As of March 31, 2024, residential-related real estate companies represented 37.5% of the Fund’s net assets. Please see Table IV below.
Percent of Net Assets | ||
---|---|---|
Homebuilders | 22.6% | |
Building Products/Services | 12.2 | |
Home Centers | 2.7 | |
Total | 37.5%1* |
1Total would be 35.8% if we include residential-related housing REIT Invitation Homes, Inc. Individual weights may not sum to the displayed total due to rounding.
* Individual weights may not sum to the displayed total due to rounding.
Travel-related real estate
Several factors are likely to contribute to multi-year tailwinds for travel related real estate companies including a favorable shift in consumer preferences (demand for experiences/services such as travel over goods), a growing middle class, and other encouraging demographic trends (more disposable income for the millennial cohort due to delays in household formation and work-from-home arrangements which allow for an increase in travel bookings); healthy balance sheets; and private equity’s long history of investing in travel-related companies.
As of March 31, 2024, travel-related real estate companies represented 19.6% of the Fund’s net assets. Please see Table V below.
Percent of Net Assets | ||
---|---|---|
Casinos & Gaming Operators | 15.4% | |
Hotels | 4.2 | |
Total | 19.6%* |
*Individual weights may not sum to the displayed total due to rounding.
Real asset-focused alternative asset managers
Leading real asset-focused asset managers Blackstone Inc. and Brookfield Corporation have an opportunity to increase market share due to impressive investment track records and global scale advantages. They are also positioned to benefit from a secular growth opportunity for alternative assets due to long track records of generating attractive relative and absolute returns with less volatility than several other investment options.
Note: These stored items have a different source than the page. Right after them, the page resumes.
r²SCAN run on amorphous InGaZnO4, O atom (bonded to 1 In, 1 Ga and 1 Zn; to 1 In, 1 Ga and 2 Zn without the defect; 3.11 Å from the defect) at interstitial H (charge -1; as a hydroxyl; nearest metals Zn at 2.2 Å, Zn at 2.4 Å, In at 2.8 Å, Ga at 2.9 Å and Zn at 3.1 Å) (remark: such values missed their lab check; a learned potential made the glass; metals trap two of the electrons, and in HSE06 such forms are almost never as stable as charge +1; includes a lasting rearrangement of the glass) finished: quadrupole coupling C_Q of ¹⁷O = 4.93 MHz, field-gradient asymmetry η = 0.76
HSE06 (partly with r2SCAN force constants) + T-matrix run on α-aluminium oxide, As-on-O substitution (AsO), charge +5, As relaxed off the site, like an interstitial beside a vacancy (remark: not checked against measurements; the defect's scattering is probably a little low; a weak resonance can come from the cell's size; rough, as an atom is too loosely held to be harmonic) finished: resonant phonon-scattering frequency = 1.6 THz
PBEsol ΔSCF on r2SCAN+rVV10 geometries run on amorphous Si3N4 surface with 4.3 NH2 and 4.3 NH groups per nm², surface N atom (bonded to Si, and to Mo of the adsorbate; 0.6 Å below the adsorbate-free surface's top heavy atom) beside reacted MoF6 (split into F5Mo (on N) and F (on Si)), coverage 0.86 per nm² (remark: its lab check passed, but had no case like this; one small patch, and a learned potential made the glass; the surface is metastable, as it has a lower form; other products may be lower; less sure, as electrons probably drifted into a level that the hole pulls down) finished: core-level N 1s binding energy (from the vacuum level of the adsorbate-free surface, calibrated to one measured line) = 401.50 eV, core-level N 1s binding-energy shift (relative to the substrate's own line) = 0.34 eV
r2SCAN + transition-state theory with a kT/h prefactor run on V_O defect in the interface region of a-ZrO2 on a-SiO2, 2.7 Å into the amorphous ZrO2 from interface 1, total charge +1, reaction: H in the O vacancy → the vacancy + H on a nearby anion (remark: one path at one site in one model; not checked against measurements) finished: log10 of the zero-point-corrected forward rate per second (at 125 °C) = -23.4, log10 of the zero-point-corrected forward rate per second (at 400 °C) = -8.4
harmonic transition-state theory on rev-vdW-DF2 run on reaction Ru(dmbd)(CO)3* → Ru(dmbd)(CO)2* + CO* on Ru(0001) precovered with 3.8 NH per nm², 1.59 nm² cell, dmbd: 2,3-dimethylbutadiene (remark: this method missed its lab check on clean surfaces' barriers; may be too fast, as any rise to the separated fragments isn't counted) finished: log10 of the forward rate constant in s⁻¹ (200 °C) = 10.4, log10 of the forward rate constant in s⁻¹ (300 °C) = 10.9, log10 of the forward rate constant in s⁻¹ (400 °C) = 11.3, log10 of the reaction probability per collision from the gas (300 °C, if the layer doesn't block it) = 0.0
transition-state theory on rev-vdW-DF2//r2SCAN+rVV10 run on α-cristobalite SiO2(101) surface with a coverage of 4.9 F/nm², etch step (*O)2SiF2 + CHF3(g) → (*O)SiF3 + *OCHF2 (CHF3 breaking the Si-O back bond; once the site has reacted with 1 HF), 1.63 nm² cell (remark: r2SCAN+rVV10 missed its lab check on barriers) finished: log10 of the rate of crossing the barrier in s⁻¹ (from the gas at 1 Torr, per free site, 25 °C) = -38.9, log10 of the rate of crossing the barrier in s⁻¹ (from the gas at 1 Torr, per free site, 250 °C) = -21.6, log10 of the rate of crossing the barrier in s⁻¹ (from the gas at 1 Torr, per free site, 600 °C) = -12.2, log10 of the rate constant of crossing the barrier in s⁻¹ (from the adsorbed state, 25 °C) = -31.2, log10 of the rate constant of crossing the barrier in s⁻¹ (from the adsorbed state, 250 °C) = -12.8
r2SCAN+rVV10 run on HfO2(-111) (monoclinic, hydroxylated, terminal OH 2.3/nm², bridging OH 2.3/nm²), band of the bend of CH bonded to two C (mixed with the bend of OH bonded to two Hf; the 8th highest in wavenumber of 9 such; one mode per cell) at the reacting site after the step OH* + aniline → NHPh* + H2O, 1.3 nm² cell (remark: the product may have lower forms) finished: share of the named motion in the band = 72 %
PBEsol run on C at the Σ19 (116)[1-10] symmetric tilt grain boundary in bcc Mo, one solute atom per 0.61 nm² (remark: only its sign in r2SCAN was checked against measurements) finished: Rice-Wang change in the work of separation per solute atom (negative if embrittling) (solute left where the cleavage finds it) = 0.19 eV
a collision-limit estimate on PBE0-D3(BJ) run on the gas-phase reaction TiCp2H2 → TiCp2H + H (remark: not checked against measurements) finished: log10 of an upper bound on the high-pressure rate constant in s⁻¹ (200 °C) = -6.5, log10 of an upper bound on the high-pressure rate constant in s⁻¹ (300 °C) = -2.5, log10 of an upper bound on the high-pressure rate constant in s⁻¹ (400 °C) = 0.3
r2SCAN-D4//ωB97X-D3(BJ) run on gas-phase dissociative ionization e⁻ + SnMe(CF3) → Sn(CF3)⁺ + CH3 + 2 e⁻ (remark: not checked against measurements) finished: thermochemical threshold energy at 0 K = 10.03 eV
RPBE run on CaF2-type cobalt disilicide, S-on-Co substitution (SCo) (remark: not checked against measurements) finished: relaxation volume = 9.6 Å³, slope of the formation energy with tensile biaxial strain in the (001) plane = -77 meV/%, slope of the formation energy with tensile strain under uniaxial stress along [100] = -24 meV/%
PBEsol run on C solute occupying an interstice in the Σ3 (111)/[1-10] symmetric tilt GB of bcc W, one C atom per 0.17 nm² of boundary, pulled along its normal at 0 K with the lateral lattice held, 30-site bicrystal 4.5 Å across at its narrowest with boundaries 14 Å apart, strain counted from the clean bicrystal's length, tension positive finished: normal stress (at 0% strain) = -3.2 GPa, normal stress (at 3% strain) = 11.3 GPa, normal stress (at 6% strain) = 22.5 GPa, normal stress (at 9% strain) = 30.8 GPa, normal stress (at 12% strain) = 36.6 GPa, normal stress (at 15% strain) = 40.8 GPa
r2SCAN+rVV10//rev-vdW-DF2 run on reaction Cu(hfac)2(g) + 8/3 Al(CH3)3(g) → CuAl2(s) + 2/3 Al(hfac)(CH3)2(g) + 4/3 CF2CCHCCF(g) + 8/3 CO(g) + 4 CH4(g) + 4 HF(g), hfac: hexafluoroacetylacetonate (remark: this method missed its lab check, putting depositions too far uphill) finished: electronic reaction energy = 5.10 eV, reaction free energy with each gas at 1 bar (200 °C) = -1.33 eV, reaction free energy with each gas at 1 bar (300 °C) = -2.58 eV, reaction free energy with each gas at 1 bar (400 °C) = -3.82 eV
r2SCAN ΔSCF on r2SCAN+rVV10 geometries run on bare Si(100) in the p(2×2) buckled-dimer reconstruction, surface Si atom (bonded to 3 Si, and to Co of the adsorbate; 0.3 Å below the adsorbate-free surface's top heavy atom) beside intact adsorbed Co(CO)3(NO), coverage 0.85 per nm² (remark: its lab check passed, but had no case like this) finished: core-level Si 2p3/2 binding energy (from the vacuum level of the adsorbate-free surface, calibrated to one measured line) = 104.03 eV, core-level Si 2p3/2 binding-energy shift (relative to the substrate's own line) = -0.22 eV, initial-state part of the Si 2p3/2 shift (relative to the substrate's own line) = -0.11 eV, final-state (screening) part of the Si 2p3/2 shift (relative to the substrate's own line) = -0.11 eV
PBEsol run on TiO2 in the rutile structure, (100) film at 0% biaxial strain, space group I212121, the ideal rutile cell's axes (remark: the same calculation in PBEsol on the r2SCAN+rVV10 structure missed its lab check; its symmetry isn't settled) finished: optical permittivity along a = 7.29, optical permittivity along b = 7.29, optical permittivity along c = 8.80
HSE06 run on near-interfacial oxygen vacancy in the SiO2/GaN(1-100) system, 3.5 Å into the amorphous SiO2 from interface 2, at a site bonded to 2 Si (remark: one site in one model; a metastable level; this method missed its lab check) finished: transition level above valence band of GaN (+2/+1) = 2.63 eV, transition level below conduction band of GaN (+2/+1) = 0.58 eV, transition level above valence band of amorphous SiO2 (+2/+1) = 3.79 eV, transition level below conduction band of amorphous SiO2 (+2/+1) = 3.68 eV, transition level above valence band of GaN (+1/0) = 1.54 eV, transition level below conduction band of GaN (+1/0) = 1.67 eV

Commercial real estate services companies
Leading commercial real estate services companies CBRE Group, Inc. and Jones Lang LaSalle Incorporated should benefit from structural and secular tailwinds: the outsourcing of commercial real estate, the institutionalization of commercial real estate, and opportunities to increase market share in a highly fragmented market.
Property technology companies
The collision of real estate and technology has led to a new category within real estate–real estate technology, also referred to as proptech. The emergence of proptech and the digitization of real estate is an exciting and promising new development for real estate. We believe we are in the early innings of a technology-driven investment cycle centered on data and digitization that allows real estate-related businesses to drive incremental revenue streams and lower costs.
CoStar Group, Inc., the leading provider of information, analytics, and marketing services to the real estate industry and a top holding in the Fund, is well positioned to capitalize on this burgeoning secular growth trend.
As of March 31, 2024, other real estate-related companies (which includes the three investment themes mentioned directly above) represented 17.7% of the Fund’s net assets. Please see Table VI below.
Percent of Net Assets | ||
---|---|---|
Real Estate-Focused Alternative Asset Managers | 8.2% | |
Commercial Real Estate Services Companies | 4.9 | |
Real Estate Data Analytics Companies | 4.6 | |
Total | 17.7%* |
*Individual weights may not sum to the displayed total due to rounding.
Top Contributors and Detractors
Quarter End Market Cap (billions) | Percent Impact | |||
---|---|---|---|---|
Toll Brothers, Inc. | $13.5 | 2.60% | ||
Lennar Corporation | 47.4 | 0.83 | ||
Installed Building Products, Inc. | 7.3 | 0.78 | ||
Wynn Resorts, Limited | 11.5 | 0.49 | ||
CoStar Group, Inc. | 39.5 | 0.42 |
Following exceptional performance in 2023, the share prices of our investments in homebuilder companies – Toll Brothers, Inc., Lennar Corporation, and D.R. Horton, Inc. – continued to move higher in the first quarter of 2024, gaining 26.1%, 15.8%, and 8.5%, respectively, in part due to the continuation of strong quarterly business results and management optimism about each company’s multi-year prospects.
Our recent meetings with CEOs Doug Yearley (Toll Brothers), Stuart Miller (Lennar), and Paul Romanowski (D.R. Horton), reinforced our view that each company is well positioned to generate strong long-term shareholder returns.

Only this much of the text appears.